Douthat observes the affinity between this Beckian perspective and the triumphant affirmation, made most memorably by President George W. Bush in his second inaugural address, of American democracy as a world-saving, God-inspired, ideology. That Bush’s claims were much more than abstract became unmistakably clear when the President sent planes, tanks, and troops in order to impose democracy on an Iraq that was utterly unprepared, politically and culturally, for such an imposition.
Douthat insists that this identification of the American system with divine purpose is by no means the exclusive preserve of conservatives. In fact, in the course of the 20th century, liberal statesmen have been some of its most devoted advocates. At the close of the First World War, Woodrow Wilson shared his vision that an American-style democracy, including the rule of law and respect for the rights of ethnic peoples to self-determination, would usher in a world free of war. That Wilson could not even get his own Congress to agree to his pet idea of a League of Nations, and the Europe, within two decades of the end of the First World War, plunged into a second and even more devastating conflagration were rather clear indications of the utopian character of this dream.
Moreover, in the middle of the last century, both John Kennedy and Lyndon Johnson offered new versions of the Wilsonian project: the New Frontier and the Great Society, both attempts to realize the Kingdom through political change. Much of the American politics of the last four decades can be read as a response—by turns angry, nostalgic, and skeptical—to that earlier utopianism.
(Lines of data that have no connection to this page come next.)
Relaxed point defects in Bi2O2S (Pnnm)

Each is one defect in a periodic cell, named by the atoms that it adds and removes. Nearby atoms may have rearranged, and its site needn't be the most stable one. Unless it was free, the lattice is the bulk crystal's, which may come from another functional.

Cl in place of one S atom (Bi32ClO32S15, charge +1), loosely relaxed in r2SCAN:
80
Lattice="-7.8404 0 7.6979 -7.8404 0 -7.6979 0 -11.9647 0" pbc="T T T"
O -7.555 -8.991 -5.776
O -8.122 -2.968 -5.784
Bi -9.455 -10.164 -5.722
Bi -6.227 -1.789 -5.707
O -5.576 -8.956 -3.859
O -9.513 -8.946 -3.851
Bi -8.278 -4.264 -3.865
O -10.102 -3.006 -3.855
Bi -11.358 -7.679 -3.82
Bi -7.406 -7.701 -3.843
Bi -4.323 -4.283 -3.839
O -6.162 -3.017 -3.85
S -7.84 -0.006 -3.847
Bi -13.292 -10.232 -1.957
Bi -9.363 -10.238 -1.925
Bi -5.47 -10.234 -1.927
O -11.46 -8.994 -1.926
O -7.537 -8.98 -1.926
O -3.617 -8.976 -1.936
S -13.7 -6 -1.934
S -9.794 -5.977 -1.937
S -5.868 -5.994 -1.934
O -12.062 -2.985 -1.942
O -8.139 -2.983 -1.932
O -4.217 -2.971 -1.931
Bi -10.209 -1.732 -1.913
Bi -6.317 -1.719 -1.916
Bi -2.386 -1.736 -1.946
S -7.837 -11.963 -0.002
S -3.896 -11.937 -0.002
O -13.425 -8.977 -0.006
O -9.496 -8.958 -0.007
O -5.576 -8.952 -0.005
O -1.67 -8.958 -0.003
Bi -15.263 -7.729 0.005
Bi -11.349 -7.72 0.007
Bi -7.422 -7.706 0.006
Bi -3.501 -7.682 0.001
Bi -12.178 -4.278 -0.009
Bi -8.259 -4.256 -0.015
Bi -4.329 -4.241 -0.01
Bi -0.413 -4.233 -0.01
O -14.007 -3.005 -0.004
O -10.102 -3.011 -0.001
O -6.181 -3.004 -0.001
O -2.25 -2.987 -0.002
S -11.771 -0.021 -0.007
Bi -13.29 -10.232 1.942
Bi -9.36 -10.24 1.906
Bi -5.471 -10.23 1.904
O -11.461 -8.992 1.924
O -7.536 -8.98 1.926
O -3.616 -8.976 1.936
S -13.707 -5.991 1.922
S -9.805 -5.977 1.926
S -5.876 -5.987 1.929
S -1.968 -5.964 1.923
O -12.063 -2.989 1.929
O -8.14 -2.981 1.92
O -4.216 -2.97 1.918
Bi -10.208 -1.734 1.921
Bi -6.316 -1.72 1.919
Bi -2.388 -1.728 1.955
S -11.755 -11.963 3.844
O -5.573 -8.956 3.848
O -9.516 -8.948 3.842
Bi -11.351 -7.676 3.837
Bi -8.272 -4.26 3.839
Bi -4.323 -4.284 3.815
O -6.164 -3.018 3.846
S -7.844 -0.001 3.839
S -3.918 -0.003 3.848
Bi -7.403 -7.7 3.863
O -10.103 -3.008 3.851
Bi -9.453 -10.169 5.702
Bi -6.223 -1.799 5.715
O -7.554 -8.998 5.777
S -9.801 -5.981 5.768
O -8.122 -2.97 5.768
Cl -7.838 -11.963 7.692

Relaxed structures: Si4C3Ge

In Si4C3Ge, every Si atom was replaced by Sn or Pb. Each began in the structure of Si4C3Ge, and the atoms and the lattice relaxed within its symmetry.

Si4C3Ge (I-42m), relaxed in BEEF-vdW (VASP):
{"group": "I-42m", "cell": {"a": 4.691, "c": 9.269}, "sites": [["C", "2a", 0, 0, 0], ["C", "4d", 0, 0.5, 0.25], ["Ge", "2b", 0, 0, 0.5], ["Si", "8i", 0.2183, 0.2183, 0.8637]]}

Si4C3Ge (I-42m), relaxed in vdW-DF-cx (SIESTA):
{"group": "I-42m", "cell": {"a": 4.705, "c": 9.284}, "sites": [["C", "2a", 0, 0, 0], ["C", "4d", 0, 0.5, 0.25], ["Ge", "2b", 0, 0, 0.5], ["Si", "8i", 0.218, 0.218, 0.8636]]}

Sn4C3Ge (I-42m), relaxed in PBEsol (Quantum ESPRESSO):
{"group": "I-42m", "cell": {"a": 5.319, "c": 10.483}, "sites": [["C", "2a", 0, 0, 0], ["C", "4d", 0, 0.5, 0.25], ["Ge", "2b", 0, 0, 0.5], ["Sn", "8i", 0.2231, 0.2231, 0.8653]]}

Sn4C3Ge (I-42m), relaxed in BEEF-vdW (VASP):
{"group": "I-42m", "cell": {"a": 5.415, "c": 10.688}, "sites": [["C", "2a", 0, 0, 0], ["C", "4d", 0, 0.5, 0.25], ["Ge", "2b", 0, 0, 0.5], ["Sn", "8i", 0.2234, 0.2234, 0.8656]]}

Sn4C3Ge (I-42m), relaxed in vdW-DF-cx (SIESTA):
{"group": "I-42m", "cell": {"a": 5.389, "c": 10.636}, "sites": [["C", "2a", 0, 0, 0], ["C", "4d", 0, 0.5, 0.25], ["Ge", "2b", 0, 0, 0.5], ["Sn", "8i", 0.2233, 0.2233, 0.8656]]}

Pb4C3Ge (I-42m), relaxed in PBEsol (Quantum ESPRESSO):
{"group": "I-42m", "cell": {"a": 5.562, "c": 10.952}, "sites": [["C", "2a", 0, 0, 0], ["C", "4d", 0, 0.5, 0.25], ["Ge", "2b", 0, 0, 0.5], ["Pb", "8i", 0.2244, 0.2244, 0.8658]]}

Pb4C3Ge (I-42m), relaxed in BEEF-vdW (VASP):
{"group": "I-42m", "cell": {"a": 5.71, "c": 11.251}, "sites": [["C", "2a", 0, 0, 0], ["C", "4d", 0, 0.5, 0.25], ["Ge", "2b", 0, 0, 0.5], ["Pb", "8i", 0.2244, 0.2244, 0.866]]}

Pb4C3Ge (I-42m), relaxed in vdW-DF-cx (SIESTA):
{"group": "I-42m", "cell": {"a": 5.647, "c": 11.144}, "sites": [["C", "2a", 0, 0, 0], ["C", "4d", 0, 0.5, 0.25], ["Ge", "2b", 0, 0, 0.5], ["Pb", "8i", 0.2246, 0.2246, 0.866]]}

Relaxed surfaces of Bi2MoO5Cl2 (C2/m)

Miller indices refer to the conventional cell with roughly a = 5.5 Å, b = 5.5 Å, c = 22.2 Å, beta = 92.0°. A slab's termination, or an adsorbate's site, needn't be the most stable one. Unless it was free, the lattice is the bulk crystal's, which may come from another functional.

A (001) slab (4 Bi, 4 Cl, 2 Mo and 10 O atoms), relaxed in r2SCAN+rVV10:
20
Lattice="3.8983 0 0 -0.0204 3.8983 0 0 0 34.3798" pbc="T T F"
Cl 2.913 0.98 7.286
O 0.823 1.142 9.543
Mo 2.555 1.336 9.526
O 2.74 3.069 9.543
O 2.862 1.031 11.329
Bi 0.502 3.378 12.257
O 0.671 1.27 13.515
O 2.612 3.221 13.515
Bi 2.582 1.309 14.762
Cl 0.679 3.203 16.092
Cl 2.647 1.244 18.288
Bi 0.744 3.138 19.618
O 0.715 1.226 20.865
O 2.655 3.177 20.865
Bi 2.824 1.069 22.123
O 0.464 3.417 23.051
O 0.586 1.378 24.837
O 2.503 3.305 24.837
Mo 0.771 3.111 24.853
Cl 0.413 3.467 27.094

A (001) slab (4 Bi, 4 Cl, 2 Mo and 10 O atoms), relaxed in r2SCAN+rVV10:
20
Lattice="3.8983 0 0 -0.0204 3.8983 0 0 0 34.5682" pbc="T T F"
Cl 2.64 1.252 7.254
Bi 0.747 3.135 8.621
O 0.715 1.226 9.867
O 2.656 3.177 9.867
Bi 2.824 1.069 11.125
O 0.465 3.415 12.049
O 0.588 1.377 13.837
O 2.504 3.304 13.837
Mo 0.772 3.11 13.852
Cl 0.412 3.468 16.091
Cl 2.363 1.528 18.477
O 0.27 1.692 20.731
Mo 2.002 1.886 20.717
O 2.187 3.619 20.731
O 2.31 1.581 22.519
Bi 3.869 0.029 23.443
O 0.119 1.819 24.702
O 2.059 3.77 24.702
Bi 2.027 1.861 25.948
Cl 0.135 3.744 27.314

A (001) slab (8 Bi, 8 Cl, 4 Mo and 20 O atoms), relaxed in r2SCAN+rVV10 with the first 20 atoms held:
40
Lattice="3.8983 0 0 -0.0204 3.8983 0 0 0 56.562" pbc="T T F"
Cl 2.647 1.244 18.287
Bi 0.744 3.138 19.617
O 0.714 1.226 20.863
O 2.655 3.177 20.863
Bi 2.824 1.069 22.122
O 0.464 3.416 23.048
O 0.588 1.377 24.835
O 2.504 3.303 24.835
Mo 0.772 3.11 24.85
Cl 0.411 3.469 27.09
Cl 2.363 1.527 29.472
O 0.271 1.693 31.727
Mo 2.003 1.886 31.712
O 2.187 3.619 31.727
O 2.31 1.58 33.514
Bi 3.869 0.029 34.44
O 0.119 1.819 35.699
O 2.06 3.77 35.699
Bi 2.031 1.858 36.945
Cl 0.127 3.752 38.275
Cl 2.913 0.98 7.286
O 0.823 1.142 9.543
Mo 2.555 1.336 9.526
O 2.74 3.069 9.543
O 2.862 1.031 11.329
Bi 0.502 3.378 12.257
O 0.671 1.27 13.515
O 2.612 3.221 13.515
Bi 2.582 1.309 14.762
Cl 0.679 3.203 16.092
Cl 2.096 1.793 40.47
Bi 0.192 3.687 41.8
O 0.163 1.775 43.047
O 2.104 3.726 43.047
Bi 2.272 1.618 44.305
O 3.831 0.067 45.233
O 0.035 1.927 47.019
Mo 0.22 3.66 47.035
O 1.951 3.854 47.019
Cl 3.78 0.118 49.276

Relaxed structures: P63/mmc Ti2InN(0001) on P63/mmc Ti2AlN(0001)

1 cell of Ti2InN(0001) on 1 of Ti2AlN(0001), with [1-210] along [11-20]; the film is strained by −2.9% and −2.9% in the plane and +2.0% along its normal. The learned potential PET-MAD placed the film on the substrate, for up to three pairs of terminations. DFT then relaxed up to 6 Å on each side of the interface, with the rest of the substrate held and the rest of the film rigid, and the same atoms of each slab alone.

The interface (2 Al, 2 In, 4 N and 8 Ti atoms), relaxed in r2SCAN+rVV10:
16
Lattice="2.9751 0 0 -1.4876 2.5765 0 0 0 40.32" pbc="T T F"
Al 0.001 1.715 7.4
Ti 1.487 0.858 9.627
N 2.974 0.001 10.799
Ti -0.001 1.718 11.96
Al 1.488 0.859 14.166
Ti 0.01 1.711 16.391
N -1.475 2.569 17.554
Ti 1.501 0.851 18.726
Ti -0.032 1.723 21.151
N 2.945 0.005 22.325
Ti 1.46 0.862 23.468
In -0.032 1.725 25.876
Ti 1.457 0.862 28.252
N 2.944 0.003 29.409
Ti -0.029 1.722 30.552
In 1.461 0.855 33.026

The slab of P63/mmc Ti2AlN(0001) alone (2 Al, 2 N and 4 Ti atoms), relaxed in r2SCAN+rVV10:
8
Lattice="2.9751 0 0 -1.4876 2.5765 0 0 0 25.6" pbc="T T F"
Al 0.001 1.715 7.155
Ti 1.487 0.858 9.383
N 2.974 0.001 10.554
Ti -0.001 1.718 11.715
Al 1.488 0.859 13.922
Ti 0.004 1.714 16.162
N 1.488 2.574 17.322
Ti 1.483 0.858 18.451

The strained slab of P63/mmc Ti2InN(0001) alone (2 In, 2 N and 4 Ti atoms), relaxed in r2SCAN+rVV10:
8
Lattice="2.9751 0 0 -1.4876 2.5765 0 0 0 25.6" pbc="T T F"
Ti 0.006 1.701 6.87
N 1.487 2.564 8.008
Ti 1.486 0.847 9.146
In -0.005 1.709 11.56
Ti 1.484 0.846 13.936
N 1.483 2.564 15.093
Ti -0.002 1.706 16.236
In 1.488 0.839 18.711

The interface (2 Al, 2 In, 4 N and 8 Ti atoms), relaxed in r2SCAN+rVV10:
16
Lattice="2.9751 0 0 -1.4876 2.5765 0 0 0 38.4" pbc="T T F"
Ti 0.001 1.714 6.548
N 0 0.001 7.705
Ti 1.489 0.857 8.859
Al 0 1.718 11.079
Ti 1.486 0.859 13.297
N -1.487 2.575 14.465
Ti 0.002 1.715 15.628
Al 1.486 0.859 17.851
Ti -0.001 1.716 20.082
N 1.488 2.575 21.251
Ti 1.491 0.855 22.395
In -0.013 1.724 24.808
Ti 1.475 0.861 27.184
N 2.963 0.003 28.34
Ti -0.01 1.721 29.483
In 1.48 0.854 31.958

The slab of P63/mmc Ti2AlN(0001) alone (2 Al, 2 N and 4 Ti atoms), relaxed in r2SCAN+rVV10:
8
Lattice="2.9751 0 0 -1.4876 2.5765 0 0 0 25.6" pbc="T T F"
Ti 0.001 1.714 7.152
N 0 0.001 8.308
Ti 1.489 0.857 9.462
Al 0 1.718 11.682
Ti 1.489 0.858 13.901
N 0 0 15.066
Ti 0.001 1.718 16.249
Al 1.493 0.856 18.465
Relaxed structures: Ta2V2C3

In Ta2V2C3, a fraction x of the V atoms was replaced by Hf. Every composition used one cell of 14 atoms with 4 of these sites, and the atoms and the lattice relaxed.

Ta2V2C3 (P-1), relaxed in r2SCAN (VASP):
{"group": "P-1", "cell": {"a": 3.067, "b": 5.207, "c": 5.387, "alpha": 105.43, "beta": 106.54, "gamma": 90.01}, "sites": [["C", "1a", 0, 0, 0], ["C", "2i", 0.2475, 0.7471, 0.495], ["Ta", "2i", 0.3831, 0.1427, 0.7664], ["V", "2i", 0.1465, 0.3522, 0.2929]]}

Ta2V2C3 (P-1), relaxed in PBEsol (VASP):
{"group": "P-1", "cell": {"a": 3.048, "b": 5.175, "c": 5.351, "alpha": 105.14, "beta": 106.54, "gamma": 90.02}, "sites": [["C", "1a", 0, 0, 0], ["C", "2i", 0.2479, 0.7463, 0.4958], ["Ta", "2i", 0.3826, 0.1424, 0.7652], ["V", "2i", 0.1458, 0.3527, 0.2916]]}

Ta4HfV3C6 (P1), relaxed in PBEsol (VASP):
14
Lattice="5.1232 1.5395 0.1287 -1.2802 3.084 5.1129 -1.2772 -3.0843 5.1139" pbc="T T T"
C 2.264 1.565 1.381
Hf 0.836 -0.003 1.942
V 2.877 1.551 3.365
C 1.669 0.001 3.936
Ta 0.145 -1.542 4.514
Ta 0.144 1.541 4.5
C -1.272 0.006 5.123
Ta 2.422 3.074 5.828
Ta 2.449 0.009 5.866
C 0.979 1.515 6.481
V -0.261 -0.003 6.996
V 1.559 1.529 8.463
C 0.334 -0.003 8.961
C 2.536 1.535 10.245

Ta2HfVC3 (P1), relaxed in r2SCAN (VASP):
14
Lattice="5.1699 1.5684 0.1995 -1.2236 3.1358 5.2601 -1.2239 -3.1369 5.2608" pbc="T T T"
C 0.018 0 0.099
V 1.005 0 1.96
Hf 3.068 1.568 3.436
C 1.622 -0.001 4.016
Ta 0.195 -1.569 4.711
Ta 0.195 1.568 4.711
C -1.206 -0.001 5.36
Ta 2.495 0 6.018
Ta 2.495 3.136 6.017
C 0.988 -1.568 6.662
C 0.988 1.568 6.661
V -0.219 -0.001 7.22
Hf 1.845 1.567 8.696
C 0.398 -0.001 9.276

Ta2HfVC3 (started in P1), relaxed in PBEsol (VASP):
{"group": "Cm", "cell": {"a": 10.281, "b": 3.118, "c": 5.371, "beta": 100.82}, "sites": [["C", "2a", 0.004, 0, 0.0191], ["C", "2a", 0.2434, 0.5, 0.2484], ["C", "2a", 0.2447, 0, 0.7436], ["Hf", "2a", 0.3713, 0.5, 0.6252], ["Ta", "2a", 0.1236, 0.5, 0.8859], ["Ta", "2a", 0.3728, 0, 0.1155], ["V", "2a", 0.14, 0, 0.3623]]}

Ta4Hf3VC6 (P1), relaxed in PBEsol (VASP):
14
Lattice="5.187 1.5653 0.2489 -1.1817 3.1358 5.3342 -1.1792 -3.1339 5.3336" pbc="T T T"
C 0.003 0.004 0.004
C 2.344 1.561 1.502
Hf 0.88 0.006 2.085
V 2.954 1.564 3.589
C 1.738 0.024 4.15
C 1.744 3.11 4.132
Ta 0.283 -1.569 4.827
Ta 0.258 1.567 4.8
C 3.99 1.561 5.479
Ta 2.579 0.003 6.105
Ta 2.57 3.129 6.091
C 1.114 1.574 6.757
Hf -0.273 -0.008 7.388
Hf 1.958 1.578 8.839

Ta2Hf2C3 (C2/m), relaxed in r2SCAN (VASP):
{"group": "C2/m", "cell": {"a": 10.536, "b": 3.181, "c": 5.568, "beta": 98.61}, "sites": [["C", "2a", 0, 0, 0], ["C", "4i", 0.2489, 0.5, 0.2453], ["Hf", "4i", 0.1296, 0, 0.3757], ["Ta", "4i", 0.1271, 0.5, 0.8967]]}

Ta2Hf2C3 (C2/m), relaxed in PBEsol (VASP):
{"group": "C2/m", "cell": {"a": 10.473, "b": 3.162, "c": 5.54, "beta": 98.65}, "sites": [["C", "2a", 0, 0, 0], ["C", "4i", 0.2494, 0.5, 0.2454], ["Hf", "4i", 0.1295, 0, 0.3754], ["Ta", "4i", 0.1272, 0.5, 0.8962]]}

Douthat concludes, quite correctly, that the Kingdom of God, as the Bible envisions it, ought never to be identified with any political or cultural status quo. That Kingdom represents, the accomplishment of God’s grace. Hence, every political or cultural system—even one as relatively benign as the American—falls under judgment. And indeed the best of our political and religious figures have clearly understood this. Many American statesmen—Ronald Reagan most recently—have drawn inspiration from John Winthrop’s 1630 sermon “A Model of Christian Charity,” in which the colonial leader spoke of the society he and his fellows were about to found as “a city upon a hill,” which is to say, a visible place of great interest to the rest of the world. If one reads the whole of Winthrop’s homily, it becomes clear that he is not one-sidedly extolling the virtues of the new colony, but just the contrary. He is warning his people that since their experiment in ordered liberty would be carefully watched, they must be vigilant lest sin get the better of them.
President-elect Abraham Lincoln, in a February 1861 address to the New Jersey General Assembly, said, “I shall be most happy indeed if I shall be a humble instrument in the hands of the Almighty, and of this his almost chosen people ...” How wonderful that Lincoln, who certainly read American history in light of his belief in Divine Providence, was careful not simply to identify America with the chosen people of Israel, but to imply, that an “almost chosen” people would always stand in need of correction.
These lessons from Winthrop and Lincoln should be taken to heart, not only to correct a jingoistic patriotism, but to warn us of a dangerous corruption of Christianity.